I have had him for some years now and think he originated from Germany. I would be grateful if you could tell me anything about my little companion.

With kind regards Peter from Poland, an Ex Pat from the UK"
What Peter has here is a little dog with a very big name... Klaeff Schaeferhund, or Klaeff German Shepherd.   Yup, a German Shepherd, not an Airedale.  Klaeff is is sitting, made from brownish grey plush, and unjointed.  His face is detailed with little brown and black pupil eyes and a simple black button nose.  He was made only in 11 cm from 1978 through 1981.  Steiffgal has a particular affinity to Klaeff as he was the very first Steiff item she bought from eBay way back in 2003. 
It is interesting to note that the word "Klaeff" in German roughly translates to the word "yap" in English - a noisy term that many dog owners are quite familiar with!
German Shepherds have a long and prominent place in the history of Steiff dog production.  They have been featured almost continuously in the line since 1923.  An early model of the breed is pictured here above on the left.  Perhaps the best known Steiff German Shepherd is Arco, who was introduced in 1937.  Pre-war Arco was made from mohair and had prominent, felt lined ears. He was made standing on wheels (in 35, 43, 50, 60, and 70 cm), standing (in 14, 22, 28, 35, 43, 50, and 60 cm), and sitting (in 17, 22, and 28 cm) from 1937 to 1943.  During this time, Arco was sometimes also referred to as "The Police Dog."   A sitting late 1930's Arco is pictured above on the right.  Early post war, Steiff produced a standing version of Arco in 10, 17, and 22 cm from 1951 through 1956 which strongly resembled the pre-war version.  A 43 and 50 cm standing version on wheels was also manufactured from 1949 through 1956. 

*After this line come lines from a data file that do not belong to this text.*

Calculated properties

evGW0@r²SCAN run on As2Be2Ca (No. 164) finished: calculated band-gap energy = 1.64 eV
DFT-HSE06 run on Cd3SSeTe (No. 8) finished: formation energy = -0.70 eV per atom
WC run on RhSn2 (I4/mcm), +3% biaxial strain in the (110) plane (remark: without LO-TO splitting) finished: highest phonon wavenumber at q = 0 (without LO–TO splitting) = 195 1/cm
DFT (LDA) run on S6V2W (No. 148) finished: average DOS within approximately ±0.2 eV of the Fermi level = 0.649 states/eV per atom
MACE-MPA-0 (machine-learned potential) run on TiSiC2 (P63mc), -4.5% biaxial strain in the (10-10) plane finished: strain energy per atom = 38.00 meV/atom, mean in-plane stress σ∥ (positive = tensile) = -13.02 GPa
HSE03 run on Au2Ba3PtSb3 (No. 155) finished: volume = 31.0 Å^3/atom
DFT-r2SCAN run on ordered Hf0.5Zr0.5O2 (No. 65), +1% biaxial strain in the (100) plane finished: d_max from Hf to its first coordination shell = 2.106 Å, perpendicular strain ε⊥ along the (100) normal = -0.402 %
PET-OMat-S (machine-learned potential) run on Pd10TaV (No. 12), on the lattice of HfTaPd10 finished: min. optical phonon freq. at Γ (imag. as negative) = 62.16 1/cm
r²SCAN+rVV10 run on Sr2TeI2 (P-3m1), +2% biaxial strain in the (0001) plane finished: strain energy per atom = 3.596 meV/atom, mean in-plane stress σ∥ (positive = tensile) = 0.691 GPa
HSE06+BSE run on Ba2FHI2 (No. 115), +1.6% uniaxial strain along [110] finished: real part of the complex refractive index at 589 nm with excitonic effects = 2.252
DFT-r2SCAN run on BaGa3La2 (No. 123) finished: volumetric mass density = 5.952 g/cm^3, mean NN distance = 3.284 Å, a-axis length = 3.872 Å, cell length c = 11.62 Å, average Ba-site bond length (8 nearest neighbors) = 3.557 Å
DFT-PBEsol run on Ba2Bi2O5 (P21/c) finished: volume = 18.4 Å^3/atom
mBEEF run on SrMg2P2O8 (P-3) finished: volume = 14.4 Å^3/atom
r²SCAN+D4 run on C4CdHgN4S4 (No. 82) finished: mean electronic dielectric constant ε∞ = 3.424, n∞ (orientational average) = 1.850, optical birefringence (extraordinary minus ordinary) = -0.208; vs expt.: refractive index 1.792 (at 530 nm, along c, 300 K)
DFT-r2SCAN run on ZnScGaS3Te (P1) finished: volumetric mass density = 3.752 g/cm^3, mean NN distance = 2.363 Å, a-axis length = 5.704 Å, lattice parameter b = 5.972 Å, cell length c = 6.542 Å, average distance from S to its 3 nearest neighbors = 2.367 Å
DFT-HSE06 run on CaInO2I (C2/m) finished: calculated lowest direct band-gap energy E_dir = 3.046 eV
rVV10 run on ordered Hf0.5Zr0.5Br4 (No. 3) finished: volume = 32.1 Å^3/atom
DFT-r2SCAN run on ordered Hf0.5Zr0.5Ga (No. 38) finished: a-axis length = 3.799 Å, lattice parameter b = 3.918 Å, cell length c = 10.13 Å, volumetric mass density = 9.012 g/cm^3, mean NN distance = 2.654 Å
DFT-HSE06 run on ordered Mg0.2Cd0.8Se (No. 160), +2.4% biaxial strain in the (0001) plane, other dimensions held (remark: without LO-TO splitting) finished: highest phonon wavenumber at q = 0 (without LO–TO splitting) = 286 1/cm
PET-MAD-S 1.6+D3(BJ) (machine-learned potential) run on B2C8HgN8 (No. 164), +3% biaxial strain in the (0001) plane, other dimensions held (remark: without LO-TO splitting) finished: highest phonon wavenumber at q = 0 (without LO–TO splitting) = 2195 1/cm
WC run on Sr3S2Se (P-3m1) (remark: doubtful: it includes the strain energy of another functional's geometry) finished: formation energy = -2.17 eV per atom
DFT-r2SCAN run on GeMg2PSb3Si (No. 1) finished: volumetric mass density = 4.026 g/cm^3, mean NN distance = 2.472 Å, a-axis length = 6.183 Å, lattice parameter b = 6.298 Å, cell length c = 7.201 Å, average distance from Si to its 4 nearest neighbors = 2.504 Å
DFT (LDA) run on Ba4Cl5P (No. 71) finished: conduction-band effective mass = 0.50 m0
r²SCAN+D3(BJ)-ATM run on phenacite-type Ge3N4 finished: total (electronic + ionic) dielectric constant = 9.3; vs expt.: Ge3N4 (amorphous): static permittivity 8 (film, vapor deposited, average over growth temperatures)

In 1957, classic Arco had his final "makeover" designed to modernize his appearance.  The most noteworthy changes included an overall lightening of his mohair and airbrushing, and the addition of a pink-red felt tongue on larger models. The presence - or absence - of a tongue on Arco is one of the key clues collectors use to date Steiff's German Shepherds!  The "newest" classic mohair Arco was produced standing (in 10, 17, 22, and 35 cm), lying (in 22, 35, and 50 cm), and on wheels (in 43 and 50 cm) and appeared in one form or another in the line from 1957 through 1976.  A 35 cm standing Arco from the mid-1960's is pictured here on the left.  Klaeff quickly followed in 1978, but clearly did not have the staying power as his forefather Arco. Post Klaeff, Steiff has represented the breed in the line through a series of various soft plush models through the present day. 

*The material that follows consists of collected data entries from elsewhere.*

Calculated properties

monoclinic HfO2 in P21/c, S on O's site next to interstitial O, charge -2, on the O site with 3 Hf at 2.04 to 2.14 Å / r2SCAN meta-GGA / atoms-in-molecules (AIM) charge of one hafnium atom 3.7 Å from the defect's center: 2.62 e / atoms-in-molecules (AIM) charge of one oxygen atom 3.8 Å from the defect's center: -1.35 e / atoms-in-molecules (AIM) charge of one oxygen atom 3.9 Å from the defect's center: -1.28 e / atoms-in-molecules (AIM) charge of one oxygen atom 5.7 Å from the defect's center: -1.35 e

Calculated properties

We ran WC on Al2Ga2N2AsSb (Pmm2) (remark: doubtful: it includes the strain energy of another functional's geometry) and found that its mixing energy relative to Al4N2AsSb and Ga4N2AsSb in the Pmm2 structure is -53.39 meV atom⁻¹.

Computed values

formula  symmetry  case  functional  remark  result
TaPd₂  I4/mmm, no. 139  -  LDA  -  D(E) averaged from about 0.2 eV below to about 0.2 eV above E_F 0.530 states/eV per atom; average electron speed at the Fermi level 3.974 10⁵ m/s
rocksalt SnSe  Fm3̄m, no. 225  ε = +2.4% along [110], all other strain components zero  PET-OMAD-S (machine-learned potential)  -  lowest optical-branch frequency at the BZ center (negative for an imaginary mode) -39.62 cm^-1
BaPtAl₂  R3̄m, no. 166  -  r2SCAN  -  D(E) averaged from about 0.2 eV below to about 0.2 eV above E_F 0.681 states/eV per atom; average electron speed at the Fermi level 4.623 10⁵ m/s; intraband plasma frequency ω_p (isotropic average) 4.755 eV; in-plane Drude plasma frequency 5.587 eV; intraband plasma energy for polarisation parallel to the c axis 2.324 eV; ρ × λ (directional average) 13.41 10⁻¹⁶ Ω m²
Fe₆BSi₂  P6̄2m, no. 189  -  PBEsol  -  enthalpy of formation -0.41 eV/atom
RbBiSeTe  R3m, no. 160  same cell size and shape as RbBiSTe  r2SCAN  without LO-TO splitting  highest-frequency Γ mode without LO–TO splitting 153 cm^-1
Mg₂Zn₃CdS₂Se₄  P1, no. 1  (100) plane strained biaxially by -1.5%  HSE06  -  lowest optical-branch frequency at the BZ center (negative for an imaginary mode) 52.57 cm^-1
CaSb₂SnO₆  R3, no. 146  -  HSE06  -  calculated minimum direct band gap 4.387 eV
LiGa₃As₂Te₂  P4̄m2, no. 115  -  PET-OMat-S (machine-learned potential)  -  lowest optical-branch frequency at the BZ center (negative for an imaginary mode) 42.43 cm^-1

Steiffgal hopes this discussion about Klaeff and his legacy has shepherded your opinion about this piece in the most positive direction possible!

PS:  Peter sent along another photo of his Klaeff along with his real-life counterpart Sheba!  It is posted here below... of course you can see the "familial resemblance!"  Enjoy!

Have a question about one of your Steiff treasures? Let's talk! Click here to learn more.  

Saturday, March 24, 2012

There's A Mystery Bruin' With These Steiff-Like Bears

It is said that imitation is the greatest form of flattery, and that seems to be the case with classic Steiff designs as well.  Take a look at this note from a reader who asks about two of her family's legacy treasures.  Through a series of emails, Lizzy writes...


I have two Steiff bears, one is 12 inches and the other 8 inches tall.   They are mohair and most likely from the early twenties as they were my Grandfather's.  They are very well loved, as you can see by the photos.  Both bears have amber glass eyes and have a velvety padded feet and paws.  

What can you tell me about them?

I appreciate your help!


There is certainly a mystery bruin' with these cubs. They are Steiff-like in some respects, but not actually made by Steiff.  They do share many of the basic proportions and design elements of Steiff's classic Teddy Baby design - pictured here on the left - including flat feet (made of velvet or mohair, depending on their size), a prominent muzzle (also (made of velvet or mohair, depending on their size), down-turned front paws, and an overall chubby, toddler-like appearance.  However, Lizzy's bears also have several facial features that are definitely not original to the Steiff Teddy Baby design, including grey felt lined eyes and little red velvet tongues. 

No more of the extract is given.